• _Task description_
Check statements (a), (b) and (c) against the text below about an aqueous composition with a polymer, and for each one answer yes or no according to whether it agrees with the text, quoting the deciding words exactly. (a) In the third aspect, the admixture is applied to a substrate. (b) In the first aspect, B is a perfluoro group. (c) In the passage that opens with "In one embodiment of the present invention", the preferred BCF range is from 1 to 500.

• _Passage_
--------------------------------------------------

In a first aspect of the present invention, there is provided an aqueous composition comprising: a) an aqueous medium; b) a polymer; and c) from 0.03% to 1% by weight based on the weight of said polymer, of a compound having the formula A-B-C-D wherein A is a perfluoro group of the formula CF3(CF2)n wherein n is from 1 to 5, B is a hydrocarbon group of the formula (CH2)m wherein m is from 1 to 4, C is a phosphate residue, D is a cation, wherein said compound has a BCF from 1 to 1000.
In a second aspect of the present invention, there is provided a process for providing an aqueous composition comprising: a) an aqueous medium; b) a polymer; c) from 0.03% to 1% by weight based on the weight of said polymer of a compound having the formula A-B-C-D wherein A is a perfluoro group of the formula CF3(CF2)n wherein n is from 1 to 5, B is a hydrocarbon group of the formula (CH2)m wherein m is from 1 to 4, C is a phosphate residue, and D is a cation, wherein said compound has a bioconcentration factor (BCF) from 1 to 1000.
In a third aspect of the present invention, there is provided a process for providing a polymeric coating comprising: a) forming a composition comprising an aqueous medium and a polymer; b) admixing therewith from 0.03% to 1% by weight based on the weight of said polymer, of a compound having the formula A-B-C-D wherein A is a perfluoro group of the formula CF3(CF2)n wherein n is from 1 to 5, B is a hydrocarbon group of the formula (CH2)m wherein m is from 1 to 4, C is a phosphate residue, and D is a cation, wherein said compound has a BCF from 1 to 1000; c) applying said admixture to a substrate; and d) drying, or allowing to dry, said admixture.
In one embodiment of the present invention, an aqueous composition is provided including: a) an aqueous medium; b) a polymer; and c) from 0.03% to 1% by weight based on the weight of the polymer, of a compound having the formula A-B-C-D wherein A is a perfluoro group of the formula CF3(CF2)n wherein n is from 1 to 5, B is a hydrocarbon group of the formula (CH2)m wherein m is from 1 to 4, C is a phosphate, and D is a cation, wherein the compound has a BCF of from 1 to 1000, preferably from 1 to 100.

--------------------------------------------------

• _Records shown_
Calculated properties

1. alpha-GeTe in R3m, +1% uniaxial strain along [1-100], other dimensions held: LDA strain energy 0.884 meV/atom, longitudinal stress in uniaxial tension (+) or compression (−) 1.065 GPa
2. InAuNiSn in P3m1, no. 156, (11-20) biaxial strain, ε = +1.5%: PBEsol (remark: doubtful) strain energy 3.447 meV/atom
3. SnGe<sub>2</sub>Si<sub>5</sub> in P-42m, no. 111, ε_[001] = -1%, uniaxial: GFN1-xTB (tight binding) strain energy 0.500 meV/atom, longitudinal stress in uniaxial tension (+) or compression (−) -0.686 GPa
4. Mg<sub>3</sub>Sb<sub>2</sub> in P-3m1, no. 164, [0001] axis strained by +1.5%, remaining dimensions unchanged: LDA strain energy 1.416 meV/atom, longitudinal stress in uniaxial tension (+) or compression (−) 1.171 GPa
5. AlSiCN in P3m1, no. 156, (11-20) biaxial strain, ε = +3%: PET-OMAD-S+D3(BJ) (machine-learned potential) strain energy 25.70 meV/atom, avg. in-plane stress (+ = tension) 13.02 GPa
6. Pb2SeTe in R-3m, -1.5% biaxial strain in the (0001) plane: HISS+SOC strain energy 2.961 meV/atom, avg. in-plane stress (+ = tension) -0.947 GPa
7. MgCaO<sub>2</sub> in R-3m, no. 166, -2.4% biaxial strain parallel to (0001), zero out-of-plane strain: r2SCAN+D3(BJ) strain energy 14.60 meV/atom, avg. in-plane stress (+ = tension) -9.050 GPa
8. MoAs in P-6m2, no. 187, ε_[0001] = -3%, uniaxial: SevenNet-0 (machine-learned potential) strain energy 8.147 meV/atom, longitudinal stress in uniaxial tension (+) or compression (−) -5.484 GPa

--------------------------------------------------

• _Output of the task_
(a) Yes: "applying said admixture to a substrate".
(b) No: "B is a hydrocarbon group of the formula (CH2)m".
(c) No: "preferably from 1 to 100".